I grew up in a musical family, and by high school I had learned guitar, piano, drums, percussion and trombone. I played in rock bands in high school and college, along with some wind ensembles and, briefly, a Chilean folk trio.
I guess by then you could say I had developed a certain musical hubris. I hadn’t failed yet at learning an instrument, and I hadn’t wanted to play an instrument I wasn’t able to eventually learn.
Then, sometime in college, I saw two rock concerts that featured a cellist. What a great tool for rock music, I thought. Of course, I should learn cello.
I took immediate action. I found a very good local cellist who gave lessons, and I signed up. I rented a decent cello and prepared myself for the exciting new road that lay ahead.

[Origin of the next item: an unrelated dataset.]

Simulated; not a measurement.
{"formula": "Mg2CdTe3", "space_group": "Cc", "property": "point defect", "of": {"defect": "In on Cd's site"}, "method": {"name": "HSE06 supercell at one k-point, with the atoms held where r²SCAN+rVV10 left them after a search in PBEsol, and corrected for its size", "program": "VASP 6.6.1, with our DFT code for the band gap and the permittivities, and pydefect 0.10.1 for the correction", "known_error": "Twenty donors' levels were 0.13 eV from measured ones on average, but the eight deeper than 0.1 eV were 0.3 off and the worst 1.2."}, "notes": ["Charges from +1 to −1 were calculated, in a supercell of 48 atoms whose images lie 12.1 Å apart. There, at one mean-value k-point, away from Γ, VASP relaxed ten defect structures with PBEsol, and then, with r²SCAN+rVV10, the best at each charge that the defect held. A relaxation stops, often at its first step in the second functional, once it is predicted to gain under 4 meV more in the first or 8 meV in the second, and that gain is counted. One that runs out of steps may have up to 50 meV left. The size correction (after Kumagai and Oba) uses a static permittivity of 8.1 to 8.2 by axis.", "The remaining notes are on the crystal's structure and ground state.", "The gap in r²SCAN+rVV10 is typically 20 to 30% too narrow, by our tests.", "With spin–orbit coupling a gap in r²SCAN+rVV10 is usually too narrow, so it needn't be nearer the real one than the gap without."], "caution": "Some of these results are doubtful; see the notes after them.", "structure": {"cell": {"a": 7.914, "b": 13.713, "c": 7.921, "beta": 109.45}, "sites": [["Mg", "4a", 0, 0.0831, 0], ["Mg", "4a", 0.0017, 0.2495, 0.5001], ["Cd", "4a", 0.0016, 0.4161, 1.0007], ["Te", "4a", 0.3733, 0.0853, 0.122], ["Te", "4a", 0.3748, 0.2524, 0.6272], ["Te", "4a", 0.3806, 0.4166, 0.1272]], "relaxed_in": "r²SCAN+rVV10", "starting_structure": "a calculated one from the Alexandria database"}, "values": {"host_band_gap_eV": 2.71, "stable_charges": null, "transition_levels": [{"charges": "+1/0", "above_valence_band_eV": null, "below_conduction_band_eV": null}, {"charges": "0/-1", "above_valence_band_eV": null, "below_conduction_band_eV": null}]}, "ground_state": {"method": "r²SCAN+rVV10", "program": "our DFT code", "energy_above_hull_meV_per_atom": 2, "magnetic_order": "none"}, "notes_on_the_results": {"notes": ["VASP then ran HSE06 on four of the defect's structures and on the perfect cell, with the atoms held. Those are the states that were stable in r²SCAN or might become so, and the hybrid hasn't tested any other charge. The valence-band top is the perfect cell's highest level, moved by r²SCAN's step from its k-point to the true top, and the gap of 2.7 eV is HSE06's by our DFT code. These values leave out spin–orbit coupling, which narrows the ground state's gap by 0.26 eV.", "As the Fermi level rises through the gap, the defect's charge seems to go from +1 to 0, then −1. (+1/0) isn't settled: at a charge of 0, the study in r²SCAN, with self-interaction taken out, traps its electron, and the hybrid binds it less than that study does, and by under 0.6 eV if at all, on a structure from that study. Whatever that state's energy, the charges +1 and −1 cross 2.20 eV above the valence-band top and 0.51 eV below the conduction-band bottom, so the donor level is at least that deep. (0/−1) isn't settled: at a charge of 0, the study in r²SCAN, with self-interaction taken out, traps its electron, and the hybrid binds it less than that study does, and by under 0.6 eV if at all, on a structure from that study. The charge of −1 may not be stable at all, since the state at a charge of 0 may lie lower.", "Counting from the valence-band top, the study from r²SCAN+rVV10's energies, in the same gap, has (+1/0) at 1.80 eV; (0/−1) unsettled at 2.48 eV. That study's energy at a charge of 0 isn't plain r²SCAN's, whose self-interaction tends to spread a carrier. The trapped electron's energy is taken from its orbital, as calculated in the same structure without that carrier. Not all of that study's levels are settled.", "At a charge of +1, it has 4 Te at 2.84 Å, where Cd had 4 Te at 2.83 Å. At a charge of −1, it has 3 Te at 3.04 Å, 2 Mg at 3.19 to 3.27 Å and 1 Cd at 3.32 Å, where Cd had 4 Te at 2.83 Å (of which 1 Te is now 4.36 Å away), and lies 2.0 Å off the site.", "With self-interaction taken out, the study in r²SCAN traps an electron 0.91 eV from the conduction-band bottom, at a charge of 0. Methods can differ by half an eV or more on such a carrier, even on one structure.", "These further numbers aren't settled. A state at a charge of 0 isn't counted, since a carrier is bound less than in r²SCAN with its self-interaction taken out. If it is counted, then by HSE06's own states, at +1, 0 and −1, (+1/0) lies 0.54 eV below the conduction-band bottom, and (0/−1) lies 0.48 eV below the conduction-band bottom.", "At a charge of −1 it has moved so far that it is really an interstitial beside a vacancy. Only the nearest neighbours are listed, so longer bonds may be left out.", "HSE06 often makes so wide a gap too narrow, by a few tenths of an eV or, in the widest, by over 2 eV, so levels may lie further from one edge or both than is given, and one just inside the true gap may be missed."]}, "run_times": {"this_property": ["Our DFT code, r²SCAN single point, 2 runs (12 atoms): 36 s (3×3×3 k-mesh) and 56 s (96 k-points) on 4 vCPUs (Intel Xeon Platinum 8488C).", "Our DFT code, r²SCAN single point with band energies, 3 runs (12 atoms): from 12 s (3×3×3 k-mesh, bands at 5 k-points) to 37 s (3×3×3 k-mesh, bands at 80 k-points) on 4 vCPUs (AMD EPYC), summing to 81 s.", "Our DFT code, HSE06 single point with band energies (12 atoms, 3×3×3 k-mesh, bands at 1 k-point): 86 s on 16 vCPUs (AMD EPYC).", "Our DFT code, r²SCAN DFPT Γ-point phonons, permittivity and Born charges with their ground state (12 atoms, 36 k-points, further k-points of its own for the field's response): 77 s on 16 vCPUs (AMD EPYC).", "pydefect, finite-size charge corrections, 16 runs: 2 to 3 s each on 4 vCPUs, summing to 38 s.", "Its runs, timed or not, include those on the perfect crystal, and the semilocal search for the defect's structures."]}}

But cello, it turns out, is hard.
Somewhere in the first few lessons I remember telling my teacher, “I’m sorry, but my hand just won’t stretch like that.” It wasn’t an excuse, I really believed it. The rigor needed to master this new instrument was way more than I had expected.
Looking back, it’s hard for me to be upset. I had taken initiative, after all, and put in real effort. What I found along the way, though, was that the price I would pay to get where I wanted to go was more than I was really willing to sacrifice. It just wasn’t worth it.
See, my desire to play cello was born from a sort of fleeting curiosity, not a personal history or passion. I already played several instruments; I had chosen them years before and spent years developing them. Cello was the newcomer, and if I was going to be proficient, I would probably have to invest more time in it than I had already invested in every other instrument combined. In retrospect, quitting was probably the right decision.
I have come to believe that talents are learned, not inherited, and that to become a master at anything simply requires persistent work. For this reason, I find myself getting frustrated at others for giving up at something too soon, for assuming they can’t do it. Yes you can, I want to scream. Anything is possible if you don’t quit.
But sometimes it helps in these moments to remember the cello experiment.
Not everyone is destined for the same skills. This isn’t because they can’t acquire them, but simply because the desire for those skills isn’t rooted in a great necessity or passion. Desire is the key to mastering almost anything.
When beginning any new challenge, ask yourself, Do I want this enough? Answer this question honestly, and if your answer is no, then fail quickly and move on to something you want more. Remember, mastery is born first out of desire, and your life is finite. Spend it pursuing things you love; in the end, these are the things you’ll do best.